A wide stripe of the school's colors, orange and navy, are painted down the length of the walls at the Urban Dove Team Charter School in Brooklyn. Large signs with words like Energize, Empower, and One Mic, decorate the hallway. Motivation is key to the school culture, which achieves it through a sports-based youth development model. Aside from two teachers per classroom, each homeroom also has a coach who instructs two hours of gym daily and facilitates group circles that create a team environment. "So if you don't have it at home, and we don't want you to get it from a gang, we give you that feeling of belonging here," says Principal Amit Bahl. Drawing students from all over the city through relationships with organizations who work with at-risk and court-involved youth, Urban Dove recruits students who struggled in ninth grade. Designed with a longer day, small class size, and trimester system, the program helps students make up missing credits so they can graduate on time. "We're giving them a second option and a restart, right when they show that they're about to go off track," says Bahl.
New to Urban Dove this year is restorative justice. Team Time builds team spirit using discussion questions to prompt conversations. They engage harm circles after a minor incident. There's also a Justice Panel class, part of the English Language Arts curriculum, where students perform judicial roles in determining reparations for real-life incidents at school. "One case, a student had an altercation with a science teacher," says 16-year-old Essence. "So we had them build a planetary model together."
The staff at Urban Dove feels that even without complete buy-in by the students, just going through the motions of teaching what people need to hear when harm is done is important. "The restorative approach is also about teaching behavior like a skill, the same way we teach math or English," Smith says. Another teacher, Melissa Morales adds, "It's really good for them, as young people transitioning into the really big decisions that they're going to be making."
Eighteen-year-old Ricky is hoping to go to Hunter College next fall for engineering. When he transferred into Urban Dove, his school life seriously improved. "Here, if you look like you're down, the teachers will actually ask, 'What's going on?'" That support is key for kids whose behavior can be the result of external stressors or a need for attention.
Forty percent of Urban Dove's student population are kids with disabilities.
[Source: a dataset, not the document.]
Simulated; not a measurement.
{"formula": "Na2Au2P2S6", "space_group": "C2", "property": "electric field gradients and quadrupole couplings", "method": {"name": "r²SCAN", "program": "dft", "known_error": "In our tests on 74 crystals, 83 quadrupole couplings of various elements lay typically 10% from the measured ones, and within 25% four times in five, though small ones can be far off."}, "notes": ["The gradients are for atoms at rest. Vzz is the tensor's principal value of largest size. A coupling is the size of eQVzz/h, for the isotope's tabulated quadrupole moment Q (Stone, IAEA, INDC(NDS)-0833, 2021). A site's number counts its element's sites in the structure's order. The gradients are calculated with harder PAW data than usual, which can change the gradients at elements other than Au by about a tenth.", "Spin–orbit coupling is left out, which can move the gradients at and beside Au. In our tests it moved some heavy elements' by next to nothing, and Bi's in Bi₂Se₃ by over half.", "The remaining notes are on the crystal's structure and ground state.", "The gap in r²SCAN is typically 20 to 30% too narrow, by our tests.", "With spin–orbit coupling a gap in r²SCAN is usually too narrow, so it needn't be nearer the real one than the gap without."], "caution": "Some of these results are doubtful; see the notes after them.", "values": {"sites": {"Na": {"Vzz_1e21_V_per_m2": 0.27, "asymmetry": 0.96, "isotope": "23Na", "quadrupole_coupling_size_MHz": 0.679, "highest_NQR_line_MHz": 0.388}, "P": {"Vzz_1e21_V_per_m2": -1.95, "asymmetry": 0.5}, "S1": {"Vzz_1e21_V_per_m2": 17.0, "asymmetry": 0.94, "isotope": "33S", "quadrupole_coupling_size_MHz": 28.5, "highest_NQR_line_MHz": 16.2}, "S2": {"Vzz_1e21_V_per_m2": 16.8, "asymmetry": 0.91, "isotope": "33S", "quadrupole_coupling_size_MHz": 28.1, "highest_NQR_line_MHz": 15.9}, "S3": {"Vzz_1e21_V_per_m2": 19.5, "asymmetry": 0.08, "isotope": "33S", "quadrupole_coupling_size_MHz": 32.7, "highest_NQR_line_MHz": 16.4}}}, "structure": {"cell": {"a": 12.328, "b": 6.536, "c": 7.884, "beta": 120.83}, "sites": [["Na", "4c", 0.2111, 0, 0.7415], ["Au", "2a", 0, 0.2126, 0], ["Au", "2a", 0, 0.7342, 0], ["P", "4c", 0.0257, 0.4979, 0.6598], ["S", "4c", 0.0222, 0.2027, 0.3097], ["S", "4c", 0.1001, 0.709, 0.3404], ["S", "4c", 0.208, 0.5635, 0.8307]], "relaxed_in": "r²SCAN", "starting_structure": "a guess, made by putting other elements into another crystal's structure, and relaxing or resizing it with learned potentials"}, "ground_state": {"method": "r²SCAN", "program": "dft", "energy_above_hull_meV_per_atom": 4, "magnetic_order": "none"}, "notes_on_the_results": {"notes": ["By Löwdin's projections, Au1's d orbitals hold 9.69 electrons, and dxy + dx²−y² − (dxz + dyz)/2 − dz² is +0.24, with z along the axis of Vzz; Au2's d orbitals hold 9.69 electrons, and dxy + dx²−y² − (dxz + dyz)/2 − dz² is +0.24, with z along the axis of Vzz. These counts move charge from anions to cations, so they compare only between sites with like neighbours, and to about 0.03 electron. A positive imbalance makes Vzz more positive, but uneven p orbitals, which aren't counted, often outweigh it.", "Where the asymmetry is near 1, Vzz's sign and axis say little.", "The remaining notes are on the crystal's structure and ground state.", "The crystal's relaxation began in space group P1 with 12 atoms in the primitive cell, and ended within 0.03 Å of the higher symmetry of space group C2."]}, "run_times": {"this_property": ["r²SCAN single point with electric field gradients (12 atoms, 168 k-points, 800 eV cutoff): 42 s on 16 vCPUs (Intel Xeon).", "r²SCAN single point (12 atoms, 168 k-points): 30 s on 16 vCPUs (Intel Xeon).", "Together these used 19 vCPU-minutes."]}}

0.3025, 0.6554, 0.7725], ["O", 0.5455, 0.1377, 0.7346], ["Si", 0.0994, 0.7923, 0.689], ["Y", 0.5601, 0.3208, 0.8665], ["O", 0.1719, 0.2637, 0.9094], ["O", 0.2263, 0.1521, 0.4635], ["O", 0.2968, 0.7511, 0.8284], ["O", 0.5826, 0.1253, 0.0053], ["O", 0.8757, 0.5599, 0.6735], ["O", 0.6625, 0.6987, 0.73], ["O", 0.7872, 0.3174, 0.8968], ["O", 0.1112, 0.5985, 0.8059], ["O", 0.7386, 0.1028, 0.8807], ["O", 0.7724, 0.4878, 0.9531], ["Si", 0.9469, 0.8824, 0.4988], ["Si", 0.4141, 0.3394, 0.5502], ["O", 0.9021, 0.3934, 0.4515], ["O", 0.0974, 0.1454, 0.9735], ["Si", 0.2619, 0.375, 0.902], ["Si", 0.8429, 0.83, 0.9228], ["Si", 0.8506, 0.196, 0.8798], ["O", 0.0776, 0.7673, 0.6396], ["O", 0.3313, 0.0123, 0.9572], ["Si", 0.4843, 0.2224, 0.7688], ["O", 0.7114, 0.986, 0.5932], ["O", 0.9752, 0.2392, 0.7605], ["Si", 0.5681, 0.6229, 0.8359], ["Si", 0.7402, 0.0018, 0.6421], ["O", 0.697, 0.6837, 0.8257], ["O", 0.5869, 0.496, 0.8551], ["O", 0.2428, 0.2305, 0.6247], ["O", 0.425, 0.9644, 0.705], ["Si", 0.1252, 0.6842, 0.5221], ["Si", 0.7289, 0.9101, 0.5534], ["O", 0.9782, 0.8212, 0.7087], ["O", 0.5662, 0.2621, 0.8055], ["O", 0.3793, 0.7446, 0.7225], ["O", 0.5559, 0.516, 0.4659], ["O", 0.1861, 0.1652, 0.7375], ["Si", 0.3528, 0.8485, 0.6918], ["O", 0.8457, 0.6951, 0.9077], ["O", 0.1671, 0.3368, 0.501], ["O", 0.0073, 0.7625, 0.5152], ["O", 0.6974, 0.3327, 0.4858], ["O", 0.3729, 0.8841, 0.8913], ["O", 0.6234, 0.1299, 0.4511], ["O", 0.54, 0.0268, 0.9192], ["Si", 0.0566, 0.9291, 0.8812], ["O", 0.4748, 0.8303, 0.9603], ["Si", 0.6681, 0.6901, 0.5198], ["Si", 0.1965, 0.5501, 0.6831], ["Si", 0.9272, 0.6335, 0.8737], ["O", 0.0922, 0.4556, 0.6771], ["O", 0.8186, 0.1231, 0.6434], ["Si", 0.7689, 0.3476, 0.9454], ["Si", 0.0132, 0.6976, 0.7985], ["Si", 0.0442, 0.1429, 0.7329], ["O", 0.1142, 0.6889, 0.9649], ["O", 0.0042, 0.1575, 0.687], ["O", 0.6224, 0.0331, 0.6673], ["O", 0.535, 0.5077, 0.7163], ["O", 0.4066, 0.3773, 0.662], ["O", 0.0238, 0.1607, 0.6089], ["Si", 0.0931, 0.1555, 0.9223], ["O", 0.854, 0.9342, 0.5303], ["Si", 0.2323, 0.2095, 0.5085]]}, "definitions": "The barrier for holes is the channel's valence edge less the insulator's, and that for electrons is the insulator's conduction edge less the channel's. By our own rule, the glass's valence edge passes over one filled level for every 20 anions, which in oxides usually puts it 0.2 to 0.7 eV under the highest, and with nitrogen can put it further. Its conduction edge passes over up to as many empty levels that are spread over fewer than ten atoms.", "run_times": ["r²SCAN and HSE06 on the channel's crystal in our DFT code (8 atoms): 44 s on 16 vCPUs (Intel Xeon).", "melt, quench and vibrations of the glass with PET-MAD, 6 runs (115 atoms): 2,351 to 2,452 s each on 4 vCPUs (AMD EPYC).", "r²SCAN relaxation of the glass in our DFT code, 6 runs (115 atoms): 103 to 440 s each on 16 vCPUs (AMD EPYC).", "levels of the glass in our DFT code, once with HSE06 and twice with dielectric-dependent PBE0, 6 runs (115 atoms): 226 to 365 s each on 16 vCPUs (AMD EPYC).", "melt and quench of the insulator on the channel with PET-MAD, 10 runs (237 atoms): 557 to 1,557 s each on 16 vCPUs (AMD EPYC, Intel Xeon).", "r²SCAN relaxation of the stack in our DFT code, 10 runs (237 atoms): 223 to 497 s each on 16 vCPUs (AMD EPYC, Intel Xeon)."]}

According to that US DOE study, in other school settings, they're more than twice as likely to be targeted for out-of-school suspensions, and more than half of all discipline cases where students are placed in seclusion or involuntary confinement, often using mechanisms designed to restrict movement. School social worker Kelly Schaffer says, "I would assume that every student here has experienced trauma in their lives, and Post-Traumatic Stress Disorder looks a lot like both Attention Deficit Disorder and anger issues."